§ WHAT NEEDS TO BE DONE: In the passage on the computational details of CategoricalGenLinModel, which value is used for x[i,LowerEndpointColumn] in the case of bounded interval observations?

Note that each row vector in the data matrix can represent a single observation; or, through the use of column FrequencyColumn of the matrix x, each vector can represent several observations.

Computational Details

For interval observations, the probability of the observation is computed by summing the probability distribution function over the range of values in the observation interval. For right-interval observations, \Pr(Y\ge{y}) is computed as a sum based upon the equality \Pr(Y\ge{y})=1-\Pr(Y\lt{y}). Derivatives are similarly computed. CategoricalGenLinModel allows three types of interval observations. In full interval observations, both the lower and the upper endpoints of the interval must be specified. For right-interval observations, only the lower endpoint need be given while for left-interval observations, only the upper endpoint is given.

The computations proceed as follows:

  1. The input parameters are checked for consistency and validity.
  2. Estimates of the means of the "independent" or design variables are computed. The frequency of the observation in all but the binomial distribution model is taken from column FrequencyColumn of the data matrix x. In binomial distribution models, the frequency is taken as the product of n = x[i,OptionalDistributionParameterColumn] and x[i,FrequencyColumn]. In all cases these values default to 1. Means are computed as
    \bar{x}=\frac{\Sigma_if_ix_i}{\Sigma_if_i}
  3. If init = 0, initial estimates of the coefficients are obtained (based upon the observation intervals) as multiple regression estimates relating transformed observation probabilities to the observation design vector. For example, in the binomial distribution models, \theta for point observations may be estimated as
    \hat{\theta}=x[i,LowerEndpointColumn]/x[i,
            OptionalDistributionParameterColumn]
    and, when model = 3, the linear relationship is given by
    \left(\ln(\hat{\theta}/(1-\hat{\theta}))
            \approx x\beta\right)
    while if model = 4,
    \left(\Phi^{-1}(\hat{\theta})=x\beta\right)

    For bounded interval observations, the midpoint of the interval is used for x[i,LowerEndpointColumn]. Right-interval observations are not used in obtaining initial estimates when the distribution has unbounded support (since the midpoint of the interval is not defined). When computing initial estimates, standard modifications are made to prevent illegal operations such as division by zero.

§ RECORDED INFORMATION:
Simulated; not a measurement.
{"formula": "PbTiO3", "space_group": "P4mm", "property": "relaxed structure and ground state", "method": {"name": "r²SCAN", "program": "dft", "spin_orbit_shift_from": {"band gap": "r²SCAN+SOC", "formation energy": "r²SCAN+SOC"}, "in_general": "The crystal is relaxed with density functional theory in a plane-wave PAW code, using r²SCAN, a meta-GGA functional, with spin. DFT starts from a learned potential's guess (PET-MAD or PET-OMat) where that lies near the starting structure, and from the starting structure too where the guess goes far. A few collinear magnetic orders are tried wherever a moment survives, and the relaxation keeps the starting symmetry unless such an order lowers it. All this is at 0 K, for perfectly ordered crystals, without zero-point energy, spin–orbit coupling, a Hubbard U or long-range dispersion forces."}, "structure": {"cell": {"a": 3.842, "c": 4.486}, "sites": [["Pb", "1a", 0, 0, 0], ["Ti", "1b", 0.5, 0.5, 0.4515], ["O", "1b", 0.5, 0.5, 0.8397], ["O", "2c", 0.5, 0, 0.3486]], "relaxed_in": "r²SCAN", "starting_structure": "a measured one from the Crystallography Open Database", "before_relaxation": {"space_group": "P4mm", "cell": {"a": 3.899, "c": 4.15}, "sites": [["Pb", "1a", 0, 0, 0], ["Ti", "1b", 0.5, 0.5, 0.4618], ["O", "1b", 0.5, 0.5, 0.887], ["O", "2c", 0.5, 0, 0.385]]}}, "values": {"volume_Å3_per_atom": 13.24, "density_g_per_cm3": 7.6, "formation_energy_eV_per_atom": -2.544, "cohesive_energy_eV_per_atom": 5.75, "band_gap_eV": 2.15, "least_direct_gap_eV": 3.15, "formation_energy_with_spin_orbit_eV_per_atom": -2.479, "band_gap_with_spin_orbit_eV": 2.13, "magnetic_order": "none"}, "measured": ["Measured at 298 K: a = 3.899 Å and c = 4.150 Å (Yoshiasa et al., Acta Crystallographica B, 2016; COD 2107521). The relaxed volume is 5.0% larger. In the measured cell, the relaxed fractional coordinates put every atom within 0.11 Å of its measured place."], "notes_on_the_results": {"notes": ["Relaxed PbTiO₃: space group P4mm, 5 atoms in the primitive cell, 13.24 Å³ per atom, 7.60 g/cm³", "Neighbours: Pb has 8 O (4 at 2.48 and 4 at 2.81 Å). Ti has 5 O (1 at 1.74 and 4 at 1.98 Å) [TiO₅ square pyramid]. O1 has 1 Ti at 1.74 Å and 4 Pb at 2.81 Å. O2 has 2 Ti at 1.98 Å (153° apart) and 2 Pb at 2.48 Å. The shortest Pb–Ti distance is 3.39 Å, Pb–Pb 3.84 Å and Ti–Ti 3.84 Å.", "Formation energy: −2.544 eV per atom, from fcc Pb (space group Fm-3m), ω-Ti (space group P6/mmm, lower in r²SCAN than its usual form) and O₂ molecules.", "Magnetism: no moments survive from a start with parallel spins.", "Band gap (r²SCAN): 2.15 eV, indirect, from X to Z. The least direct gap is 3.15 eV, at a point near k = (0.05, 0.05, 0.5). Here k is in the reciprocal axes of the conventional cell.", "Band gap in r²SCAN, with spin–orbit coupling: 2.13 eV, against 2.15 eV without it. With it the least direct gap is 3.11 eV.", "In r²SCAN the coupling raises the formation energy by 0.065 eV per atom, to −2.479."]}, "run_times": {"this_calculation": ["r²SCAN single point, 2 runs (5 atoms): 4 s (5×5×5 k-mesh) and 6 s (150 k-points, spin-polarised) on 4 vCPUs (Intel Xeon).", "r²SCAN relaxation, 3 runs (5 atoms): from 5 s (150 k-points, 2 steps) to 8 s (588 k-points, 2 steps) on 4 vCPUs (Intel Xeon), summing to 21 s.", "r²SCAN single point with band energies, 4 runs (5 atoms, 150 k-points): from 4 s (bands at 10 k-points) to 8 s (bands at 91 k-points) on 4 vCPUs (Intel Xeon), summing to 24 s.", "r²SCAN+SOC single point with band energies (5 atoms, 5×5×5 k-mesh, bands at 12 k-points): 8 s on 4 vCPUs (Intel Xeon).", "Together these used 4.2 vCPU-minutes."]}}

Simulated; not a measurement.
{"formula": "BaNi2P4", "space_group": "I4/mmm", "property": "core-level shift in X-ray photoemission", "of": {"line": "Ni 2p", "reference": "NiAl, in space group 221"}, "method": {"name": "r²SCAN without spin–orbit coupling, with a core electron lifted to the Fermi level on one atom in a supercell of 28 atoms, and the valence electrons relaxed (ΔSCF). Our own script subtracts the reference crystal's result", "program": "VASP 6.6.1", "known_error": "In our tests on 43 lines of metals it missed the measured shifts by 0.3 eV on average, and Pd's and Pt's in intermetallics were about 0.6 too high."}, "notes": ["A positive shift is a higher binding energy than the reference's. The initial-state part is from the level's depth in the ground state, and the screening part is positive where the hole is screened less well than in the reference. Satellites, vibrations and surfaces are left out.", "The level's depth is from the crystal's own cell, and the screening part from two runs of the supercell with the same settings, with the hole and without. There the hole's atom is a species of its own, and the others may have softer PAW files.", "The reference was calculated at its measured structure."], "structure": {"cell": {"a": 6.538, "c": 5.744}, "sites": [["Ba", "2a", 0, 0, 0], ["Ni", "4d", 0, 0.5, 0.25], ["P", "8j", 0.257, 0.5, 0]], "relaxed_in": "r²SCAN", "starting_structure": "a calculated one from the Materials Project"}, "values": {"binding_energy_from_the_fermi_level_eV": 852.84, "binding_energy_shift_eV": 0.04, "initial_state_part_eV": 0.15, "screening_part_eV": -0.1, "counted_from": "the Fermi level", "reference_counted_from": "the Fermi level"}, "ground_state": {"method": "r²SCAN", "program": "our DFT code", "energy_above_hull_meV_per_atom": 0, "magnetic_order": "none"}, "run_times": {"this_property": ["VASP, r²SCAN ground state with its core levels, 2 runs: 33 s (2 atoms, 8,788 k-points) and 60 s (7 atoms, 9×9×9 k-mesh) on 16 vCPUs.", "VASP, r²SCAN ΔSCF core-level binding energy from a ground state and a core-hole run, 2 runs: 3.7 min (32 atoms, 4×4×4 k-mesh) and 13 min (28 atoms, 75 k-points) on 16 vCPUs (AMD EPYC).", "Together these used 4.8 vCPU-hours.", "Its runs, timed or not, include those on its reference."]}}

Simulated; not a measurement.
{"formula": "AlSb", "space_group": "F-43m", "property": "pair of antisites", "of": {"defect": "Al and Sb on each other's sites", "charge": 0}, "method": {"name": "r²SCAN+rVV10 supercell, relaxed in a fixed cell", "program": "dft", "known_error": "It wasn't checked against measurement; in seven tests a larger cell changed it by up to 0.34 eV, and may change it by more where the two atoms aren't neighbours or leave their sites."}, "notes": ["Two nearby atoms of unlike elements, from among Al and Sb, were exchanged in a supercell of 64 atoms that repeats every 12.3 Å, and all atoms were relaxed in the fixed cell.", "Only the neutral defect was calculated, though in a crystal with a gap a charged one may cost less.", "The values leave out spin–orbit coupling.", "The remaining notes are on the crystal's structure and ground state.", "The gap in r²SCAN+rVV10 is typically 20 to 30% too narrow, by our tests.", "With spin–orbit coupling a gap in r²SCAN+rVV10 is usually too narrow, so it needn't be nearer the real one than the gap without."], "values": {"energy_to_exchange_two_nearby_atoms_eV": 2.64}, "structure": {"cell": {"a": 6.159}, "sites": [["Al", "4a", 0, 0, 0], ["Sb", "4c", 0.25, 0.25, 0.25]], "relaxed_in": "r²SCAN+rVV10", "starting_structure": "a measured one from the Crystallography Open Database"}, "ground_state": {"method": "r²SCAN+rVV10", "program": "dft", "energy_above_hull_meV_per_atom": 0, "magnetic_order": "none"}, "notes_on_the_results": {"notes": ["The pair is Al–Sb (2.67 Å), whose exchange takes 2.64 eV.", "The mean distance to the atoms that were nearest to each site goes from 2.67 to 2.81 Å with Sb on Al's site and from 2.67 to 2.56 Å with Al on Sb's site.", "The crystal's gap in r²SCAN+rVV10 is 1.44 eV, and the swap leaves no level deep in it, and no free electrons or holes. Its empty levels lie down to about 0.3 eV under the conduction band.", "A learned potential (PET-OMat) gave DFT its first guess, and found no other low minimum by pushing the atoms around this pair, leaving aside any in which it goes back."]}, "run_times": {"this_property": ["The learned potential PET-OMat, relaxations of a supercell with an antisite pair (64 atoms, 1 defect position): 29 s on 16 vCPUs (AMD EPYC).", "r²SCAN+rVV10 relaxation in a fixed cell, 2 runs (64 atoms, 4 k-points, 3 steps): 66 s to 2.0 min each on 16 vCPUs (AMD EPYC).", "r²SCAN+rVV10 single point, 3 runs (64 atoms): from 47 s (3×3×3 k-mesh) to 95 s (4 k-points, spin-polarised) on 16 vCPUs (AMD EPYC), summing to 3.5 min.", "r²SCAN+rVV10 single point, 2 runs (2 atoms): 2 s (864 k-points) and 2 s (128 k-points) on 4 vCPUs (AMD EPYC).", "Together these used 1.9 vCPU-hours.", "Its runs, timed or not, include those on the perfect crystal."]}}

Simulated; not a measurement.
{"formula": "Bi2RuO6", "space_group": "C2/m", "property": "band gap and magnetic moments under pressure", "method": {"name": "r²SCAN, from cells of slightly less and more volume with the shape and atoms relaxed, at 0 K", "program": "dft", "known_error": "In our tests of r²SCAN on nine mostly stiff crystals without moments, the gap's dE/d ln V was on average 1.0 eV from the measured one and its dE/dP 7 meV per GPa, though a soft crystal's error per GPa can be many times that, and those tests say nothing of a magnet's slopes."}, "notes": ["The remaining notes are on the crystal's structure and ground state.", "The ground state's band edges weren't searched for again with spin–orbit coupling, so its gap with that may be too wide. The ground state's two gaps alone don't show whether spin–orbit coupling has inverted the bands.", "The magnetic orders were compared without spin–orbit coupling, which is strong on Ru, and can change which is lowest.", "r²SCAN can choose the wrong magnetic order, or give one to a crystal that really has none."], "caution": "Some of these results are doubtful; see the notes after them.", "values": {"gap_slope_with_pressure_meV_per_GPa": -1.6, "gap_slope_with_log_volume_eV": 0.18, "least_direct_gap_slope_with_log_volume_eV": 0.07, "log_moment_slope_with_log_volume": 1.2, "hydrostatic_bulk_modulus_GPa": 107}, "structure": {"cell": {"a": 15.846, "b": 3.809, "c": 8.064, "beta": 102}, "sites": [["Bi", "4i", 0.1629, 0, 0.0712], ["Bi", "4i", 0.177, 0, 0.6068], ["Ru", "4i", 0.4977, 0, 0.2951], ["O", "4i", 0.0045, 0, 0.7016], ["O", "4i", 0.2312, 0, 0.3635], ["O", "4i", 0.2549, 0, 0.8826], ["O", "4i", 0.3887, 0, 0.1693], ["O", "4i", 0.4258, 0, 0.8363], ["O", "4i", 0.4222, 0, 0.4894]], "relaxed_in": "r²SCAN", "starting_structure": "a guess, made by putting other elements into another crystal's structure, and relaxing or resizing it with learned potentials"}, "ground_state": {"method": "r²SCAN", "program": "dft", "energy_above_hull_meV_per_atom": 0, "band_gap_eV": 0.4, "band_gap_with_spin_orbit_eV": 0.38, "magnetic_order": "antiferromagnetic"}, "notes_on_the_results": {"notes": ["With 1% less and more volume (steps of 0.01 in ln V), and the shape and atoms relaxed, in the same magnetic order, the pressure changes by +1.10 and −1.04 GPa, which is a bulk modulus of 107 GPa. Each 1% of volume changes a by 0.54%, b by 0.09% and c by 0.36%, and the angles too.", "The r²SCAN gap changes by −3 meV when squeezed and by 0 meV when stretched, so dE/d ln V is 0.18 eV and dE/dP is −1.6 meV per GPa. The two sides differ, so that slope is rough.", "The least direct gap changes by −2 meV when squeezed and by −1 meV when stretched, so its dE/d ln V is 0.07 eV and its dE/dP is −0.7 meV per GPa. The two sides differ, so that slope is rough.", "The integral of the spin density's size, which is 0.15 μB per atom, changes by −1.23% when squeezed and by +1.16% when stretched, so d ln m/d ln V is 1.20.", "A slope of under 1 eV in the volume is within the method's error, so even its sign is unsure.", "Spin–orbit coupling may invert the bands, and these values, which leave it out, could then be far off.", "The remaining notes are on the crystal's structure and ground state.", "Without a U, the gap in r²SCAN of a compound with moments on an open d shell can be several times too narrow."]}, "run_times": {"this_property": ["r²SCAN relaxation in a fixed cell, 9 runs (36 atoms, 100 k-points, spin-polarised): from 2.8 min (3 steps) to 10 min (10 steps) on 16 vCPUs, summing to 43 min.", "r²SCAN single point with band energies, 3 runs (36 atoms, 100 k-points, bands at 57 k-points, spin-polarised): 57 to 99 s each on 16 vCPUs (AMD EPYC), summing to 3.8 min.", "Together these used 12 vCPU-hours."]}}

§ WRITTEN RESPONSE: The midpoint of the interval.